Breakthrough Listen, the largest ever research program aimed at finding evidence of advanced civilizations beyond Earth, today announced its first observations using Australia’s Parkes radio telescope.
Parkes radio telescope, a 64-m parabolic dish operated by Australia’s Commonwealth Scientific and Industrial Research Organization (CSIRO), has recently joined two US telescopes, the Green Bank Telescope in West Virginia and the Automated Planet Finder at Lick Observatory in California, in their ongoing surveys to determine whether civilizations exist elsewhere and have developed technologies similar to our own.
Parkes is perfectly positioned to observe parts of the sky that can’t be seen from the northern hemisphere, including the Milky Way’s center, large swaths of the Galactic plane, and numerous other galaxies in the nearby Universe.
“The addition of Parkes is an important milestone,” said Internet entrepreneur Yuri Milner, founder of the Breakthrough Initiatives, which include Breakthrough Listen.
“These major instruments are the ears of planet Earth, and now they are listening for signs of other civilizations.”
“Breakthrough Listen would do more than just hunt for ET,” added Breakthrough Listen project’s Australian science coordinator Prof. Matthew Bailes, ARC Laureate Fellow at the Centre for Astrophysics and Supercomputing at Swinburne University of Technology.
“The detection system on Parkes will be simultaneously searching for naturally occurring phenomena such as pulsars and fast radio bursts, which are a large part of Parkes’ present work.”

This artist’s impression shows Proxima b orbiting Proxima Centauri, which at only 4.23 light-years is the closest star to our Solar System. The double star Alpha Centauri AB also appears in the image between the exoplanet and Proxima itself.
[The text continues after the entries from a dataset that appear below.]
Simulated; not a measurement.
{"material": "amorphous Al₄₁Mg₃₇Si₂₂ oxide", "family": "silicate, aluminate and oxynitride glasses", "design": {"Al": 41, "Mg": 37, "Sr": 0, "La": 0, "Y": 0, "Sc": 0, "Ta": 0, "Ti": 0, "nitrogen": 0}, "nominal_atomic_percent": {"Al": 16.91, "Mg": 15.26, "Si": 9.07, "O": 58.76}, "method": "A learned potential (a NEP fitted to r²SCAN) cooled 16 melts of about 400 atoms from 3568 K at 7 K/ps in LAMMPS. Anions were kept from pairing in the melts, and any percentage of N in the name is of the anions. The densities and neighbours are the potential's, at 300 K, over the 16 that stayed amorphous. The mean coordination counts the anions around a cation, which lie within 2.4 Å of Al, 2.7 Å of Mg and 2.1 Å of Si. The neighbours are counted in the same way. The rest are means over small cells, which the potential quenched faster. r²SCAN in the DFT code relaxed the atoms without spin, in a cell whose volume the potential had set, and HSE06 was run on the result. A gap lies between a cell's highest filled and lowest empty levels at Γ, so tail and defect states count. The formation energy is from the elements' crystals and O₂ and N₂ molecules, with no correction. The quench is many orders of magnitude faster than any real melt's, and the glass has no hydrogen or pores, so a deposited film may be denser or lighter. This composition may crystallise or unmix when it is really melted.", "check_against_measurements": {"summary": "This method's density was compared with 56 measurements on bulk silicate, aluminate and oxynitride glasses, of which 23 were new after the potential's last refit. It was 4% low on average and 11% low at worst, in the only glass with Ta, and a change between two glasses was off by 3.7% (root mean square). Only one glass had Ti, and every one with nitrogen also had Mg, Sr, Sc, Y or La. The number density is the same quantity over the known mean mass, so it has the same errors. No deposited film was compared, and nor was any gap, formation energy or coordination number.", "properties": {"density": {"bar": "met", "least_change_taken_as_resolved": "8%"}, "number density": {"bar": "met", "least_change_taken_as_resolved": "8%"}}}, "density_g_per_cm3": {"mean": 2.745, "standard_error": 0.01}, "atoms_per_nm3": {"mean": 81.749, "standard_error": 0.285}, "mean_coordination": {"mean": 4.389, "standard_error": 0.013}, "formation_energy_ev_per_atom": {"mean": -2.998, "standard_error": 0.004}, "r2scan_gap_ev": {"mean": 4.083, "standard_error": 0.129}, "hse06_gap_ev": {"mean": 5.171, "standard_error": 0.133}, "each_glass_density_g_per_cm3": [2.706, 2.754, 2.711, 2.784, 2.776, 2.787, 2.702, 2.699, 2.794, 2.754, 2.736, 2.683, 2.794, 2.706, 2.765, 2.763], "neighbours": {"Al": {"O": {"number": 4.196, "distance_angstrom": 1.796}}, "Mg": {"O": {"number": 4.83, "distance_angstrom": 2.091}}, "Si": {"O": {"number": 4.005, "distance_angstrom": 1.636}}}, "small_cells": {"asked": 6, "relaxed": 6, "with_hse06": 6, "whose_relaxation_ended_early": 0, "with_crystalline_order": 0}, "run_times": ["a learned potential's quench at 7 K/ps in LAMMPS, 4 melts to a run, 4 runs (400 to 403 atoms): 4,160 to 4,257 s each on 4 vCPUs (AMD EPYC).", "a learned potential's quench of 6 small cells in LAMMPS (80 atoms): 305 s on 4 vCPUs (AMD EPYC).", "r²SCAN relaxation, 6 runs (78 to 82 atoms): 10 to 39 s each on 16 vCPUs (AMD EPYC, Intel Xeon).", "r²SCAN single point, 6 runs (78 to 82 atoms): 6 to 11 s each on 16 vCPUs (AMD EPYC, Intel Xeon).", "HSE06 single point, 6 runs (78 to 82 atoms): 19 to 22 s each on 16 vCPUs (AMD EPYC)."]}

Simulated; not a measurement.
{"formula": "Ca3Ni4Ga4", "space_group": "I-43m", "property": "vacancy", "of": {"defect": "Ga vacancy", "charge": 0}, "method": {"name": "r²SCAN supercell, relaxed in a fixed cell", "program": "dft", "known_error": "In 25 pure metals the vacancy's energy was 0.3 eV from the measured one on average and up to 1.1 eV off; no alloy or metallic compound was checked, and of magnetic compounds only two oxides, whose O vacancies were 0.3 and 0.9 eV too high."}, "notes": ["It is in a supercell of 55 atoms that repeats every 10.4 Å.", "In the compound the chemical potential of Ga is at most its element's, and wherever it is lower, the vacancy costs less by as much."], "structure": {"cell": {"a": 7.327}, "sites": [["Ca", "6b", 0, 0.5, 0.5], ["Ni", "8c", 0.1227, 0.1227, 0.1227], ["Ga", "8c", 0.3054, 0.3054, 0.3054]], "relaxed_in": "r²SCAN", "starting_structure": "a calculated one from the Materials Project"}, "values": {"formation_energy_with_its_atom_put_in_its_element_eV": 2.2, "the_same_with_no_atom_moved_eV": 2.59, "element_as": "α-Ga (space group Cmce)", "change_of_net_moment_muB": 0.0}, "ground_state": {"method": "r²SCAN", "program": "dft", "energy_above_hull_meV_per_atom": 0, "magnetic_order": "none"}, "notes_on_the_results": {"notes": ["Relaxing moves the nearest atoms: 4 Ni by 0.08 Å outwards on average. The only distance that shortens by 0.4 Å or more, to under 3.6 Å, is Ca–Ni, from 4.01 to 3.60 Å.", "A learned potential (PET-OMat) gave DFT its first guess, and found no other low minimum by pushing the atoms around this vacancy. From the undistorted crystal, DFT reached the same energy."]}, "run_times": {"this_property": ["The learned potential PET-OMat, relaxations of a supercell with a vacancy (54 atoms, 1 defect position): 27 s on 16 vCPUs (AMD EPYC).", "r²SCAN relaxation in a fixed cell, 2 runs (16 k-points, 4 steps): 47 s (54 atoms) and 50 s (55 atoms) on 16 vCPUs (AMD EPYC).", "r²SCAN relaxation in a fixed cell (54 atoms, 16 k-points, 6 steps): 2.9 min on 4 vCPUs (Intel Xeon 6975P-C).", "r²SCAN single point, 4 runs: from 10 s (11 atoms, 80 k-points) to 5.9 min (54 atoms, 16 k-points, spin-polarised) on 4 vCPUs (Intel Xeon), summing to 11 min.", "r²SCAN single point, 4 runs: from 60 s (11 atoms, 980 k-points) to 11 min (54 atoms, 196 k-points) on 16 vCPUs (AMD EPYC), summing to 15 min.", "Together these used 5.4 vCPU-hours.", "Its runs, timed or not, include those on the perfect crystal, but not any shared ones behind its element's energy."]}}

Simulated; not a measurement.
{"formula": "SnS2", "space_group": "P-3m1", "property": "how the gap and the moments change with volume and pressure", "method": {"name": "a calculation under pressure, starting from the crystal as relaxed in RPBE", "program": "our DFT code", "run_in": "RPBE", "as_run": ["Our DFT code calculated the response to pressure, in RPBE."], "in_general": "The crystal is held at 2% less and more volume, or 1% if its gap is narrow, with its shape and atoms relaxed, in the ground state's own method and magnetic order. The gap is that method's own, and not a hybrid's. No slope counts where the two sides differ widely, as when another band edge or spin state takes over. Our DFT code or VASP gives each cell's forces, stress, moments and levels. Our DFT code relaxes the atoms, and our own scripts do so for VASP, whose stress they correct for its cutoff. They also choose the cells and take differences."}, "notes": ["Our DFT code calculated the response to pressure, in RPBE.", "These calculations were built for searches that have targets. A number that is said to meet or count for no target, or not to be judged, is one that we don't rely on."], "caution": "Some of these results are doubtful; see the notes after them.", "structure": {"cell": {"a": 3.739, "c": 7.831}, "sites": [["Sn", "1a", 0, 0, 0], ["S", "2d", "1/3", "2/3", 0.189]], "relaxed_in": "RPBE", "starting_structure": "a measured one from the Crystallography Open Database"}, "values": {"gap's_slope_with_the_logarithm_of_the_volume_in_eV": null, "gap's_slope_with_pressure_in_meV_per_GPa": null, "least_direct_gap's_slope_with_the_logarithm_of_the_volume_in_eV": null, "growth_of_the_moments_for_1%_more_volume_in_%": null, "bulk_modulus_under_hydrostatic_pressure_in_GPa": null}, "notes_on_the_results": {"notes": ["Under pressure: the stress doesn't follow the strain smoothly, as happens near a transition, so the numbers that follow may be far off, and don't count as results. With 2% less and more volume (steps of 0.02 in ln V), and the shape and atoms relaxed, the pressure changes by +0.04 and −0.01 GPa, which is a bulk modulus of 1.3 GPa. Each 1% of volume changes a by 0.01% and c by 0.98%. Since layers, chains and molecules are too easily squeezed without dispersion forces, that modulus can't be trusted, and nor can a slope per GPa, so neither counts for a target. The RPBE gap changes by −2 meV when squeezed and by +2 meV when stretched, so dE/d ln V is 0.10 eV and dE/dP is −80.4 meV per GPa. The least direct gap changes by +1 meV when squeezed and by 0 meV when stretched, so its dE/d ln V is −0.01 eV and its dE/dP is 10.4 meV per GPa."], "on_the_method": {"caveats": ["Its layers, chains or molecules are all but unbound in this functional, so its volume probably depends on where the relaxation stopped."]}}, "run_times": {"this_calculation": ["Our DFT code, RPBE relaxation in a fixed cell, 5 runs (3 atoms, 500 k-points): from 2 s (1 step) to 5 s (3 steps) on 4 vCPUs (Intel Xeon), summing to 19 s.", "Our DFT code, RPBE single point with band energies, 3 runs (3 atoms, 108 k-points, bands at 54 k-points): 2 s each on 4 vCPUs (Intel Xeon), summing to 6 s.", "Together these used 1.7 vCPU-minutes."]}}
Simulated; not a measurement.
{"formula": "RbPa2SbS8", "space_group": "Cm", "property": "spin–orbit splittings at the band edges", "method": {"name": "r²SCAN with spin–orbit coupling", "program": "dft", "known_error": "In our tests on 11 semiconductors with no atom heavier than tellurium, r²SCAN's split-off energies were typically 5% under the measured ones (in Carrier and Wei, arXiv:cond-mat/0403409), while its gaps are usually too narrow, and its spin splittings have had only one test against measurement (Sakano et al., arXiv:1205.3005)."}, "notes": ["The bands, and so the gap, were made self-consistent with spin–orbit coupling, with no atom moved.", "Coordinates of k are in the reciprocal axes of the conventional cell.", "The remaining notes are on the crystal's structure and ground state.", "Few compounds of Pa have been made, so a missing competing phase is likelier than usual.", "Without spin–orbit coupling, a narrow gap in r²SCAN+rVV10 of a compound of Sb, Te, Hg or Tl can be too wide as well as too narrow.", "With spin–orbit coupling a gap in r²SCAN+rVV10 is usually too narrow, so it needn't be nearer the real one than the gap without."], "values": {"r²SCAN_gap_without_the_coupling_eV": 1.13, "r²SCAN_gap_with_the_coupling_eV": 0.95, "valence_top_at": "near k = (0.16, 0.51, 0.05)", "conduction_bottom_at": "near k = (0.67, 0, −0.5)", "valence_spin_splitting_meV": 4, "conduction_spin_splitting_meV": 76}, "structure": {"cell": {"a": 7.801, "b": 10.847, "c": 7.452, "beta": 105.94}, "sites": [["Rb", "2a", 0, 0, 0], ["Pa", "4b", 0.1162, 0.2501, 0.5016], ["Sb", "2a", 0.4534, 0, 0.8379], ["S", "2a", 0.1516, 0, 0.6306], ["S", "2a", 0.649, 0, 0.6344], ["S", "4b", 0.316, 0.149, 0.3024], ["S", "4b", 0.3155, 0.3988, 0.3208], ["S", "4b", 0.436, 0.2424, 0.7682]], "relaxed_in": "r²SCAN+rVV10", "starting_structure": "a guess, made by putting other elements into another crystal's structure, and relaxing or resizing it with learned potentials"}, "ground_state": {"method": "r²SCAN+rVV10", "program": "dft", "energy_above_hull_meV_per_atom": 2, "magnetic_order": "none"}, "notes_on_the_results": {"notes": ["Without the coupling, neither edge is a threefold level that lies clear of the other bands, so no split-off energy is given.", "Spins at the valence edge: the band's two branches lie 4.3 meV apart. The edge is a valley away from the k-points at which time reversal makes them meet, so it has no linear coefficient. Of such points the band comes nearest to the edge at the zone-boundary point k = (0.5, 0.5, −0.5), 11 meV lower, near which its branches part by 2αk, with α of 0.13 eV Å roughly along [0 1 0] and next to nothing across it.", "Spins at the conduction edge: the band's two branches lie 76 meV apart. The edge is a valley away from the k-points at which time reversal makes them meet, so it has no linear coefficient. Of such points the band comes nearest to the edge at the zone-boundary point k = (0, 1, 0.5), 34 meV higher, near which its branches part by 2αk, with α of 0.14 eV Å along [0 1 0], 0.08 roughly along [1 0 3], and next to nothing at right angles to both."]}, "run_times": {"this_property": ["r²SCAN single point, 2 runs (12 atoms): 18 s (36 k-points) and 48 s (128 k-points) on 4 vCPUs (Intel Xeon).", "r²SCAN single point with band energies, 2 runs (12 atoms, 36 k-points): 7 s (bands at 78 k-points) and 8 s (bands at 87 k-points) on 16 vCPUs (AMD EPYC).", "r²SCAN single point with band energies (12 atoms, 36 k-points, bands at 34 k-points): 33 s on 4 vCPUs (Intel Xeon).", "r²SCAN+SOC single point with band energies (12 atoms, 36 k-points, with a search for the band edges over many further k-points): 21 s on 16 vCPUs (AMD EPYC).", "Together these used 16 vCPU-minutes."]}}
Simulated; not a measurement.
{"formula": "Y3PtGa3Ge2", "space_group": "P-62m", "property": "Bader charges", "method": {"name": "r²SCAN, with Bader's analysis of the density", "program": "our DFT code", "known_error": "In our tests on over 100 crystals, our DFT code's and VASP's mean charges of an element differed by 0.01 e in the median, and by about 0.3 e at most, in perchlorates, where our DFT code's match a calculation with all the electrons."}, "notes": ["A Bader charge is not an oxidation state: in a salt it's usually smaller, and in an alloy it also counts how the atoms share the space.", "Our own script averages the atoms' charges, and gives any maximum of the density on a bond between two like atoms of a non-metal or metalloid to those atoms.", "Electrons between the atoms, as in an electride, count as an atom's unless the density has a maximum there.", "The values leave out spin–orbit coupling."], "structure": {"cell": {"a": 7.002, "c": 4.206}, "sites": [["Y", "3f", 0.4122, 0, 0], ["Pt", "1a", 0, 0, 0], ["Ga", "3g", 0.7658, 0, 0.5], ["Ge", "2d", "1/3", "2/3", 0.5]], "relaxed_in": "r²SCAN", "starting_structure": "a calculated one from the Alexandria database"}, "values": {"mean_charges_e": {"Y": 1.62, "Pt": -1.68, "Ga": -0.04, "Ge": -1.53}, "mean_basin_volumes_Å3": {"Y": 15.8, "Pt": 25.0, "Ga": 17.9, "Ge": 26.3}}, "ground_state": {"method": "r²SCAN", "program": "our DFT code", "energy_above_hull_meV_per_atom": 12, "magnetic_order": "none"}, "run_times": {"this_property": ["Our DFT code, r²SCAN single point with Bader charges (9 atoms, 588 k-points): 30 s on 4 vCPUs (AMD EPYC)."]}}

Image credit: M. Kornmesser / ESO.
Drawing on over 9 months of experience in operation of the dedicated Breakthrough Listen instrument at the Green Bank Telescope, a team of researchers from the University of California, Berkeley’s SETI Research Center (BSRC) deployed similar hardware at Parkes, bringing Breakthrough Listen’s unprecedented search tools to a wide range of sky inaccessible from the Green Bank Telescope.
After two weeks of commissioning and test observations, ‘first light’ for Breakthrough Listen at Parkes was achieved this week with an observation of the recently-discovered Earth-mass exoplanet orbiting the closest star to our Solar System, Proxima Centauri.
Named Proxima b, the planet is in an orbit that would allow it to have liquid water on its surface.
Such potentially habitable, terrestrial worlds are among the primary targets for Breakthrough Listen.
“The chances of any particular planet hosting intelligent life-forms are probably minuscule,” said BSRC director Dr. Andrew Siemion.
“But once we knew there was a planet right next door, we had to ask the question, and it was a fitting first observation for Parkes.”
“To find a civilization just 4.23 light-years away would change everything.”
As the closest known exoplanet, Proxima b is also the current primary target for Breakthrough Listen’s sister initiative, Breakthrough Starshot, which is developing the technology to send gram-scale spacecraft to the nearest stars.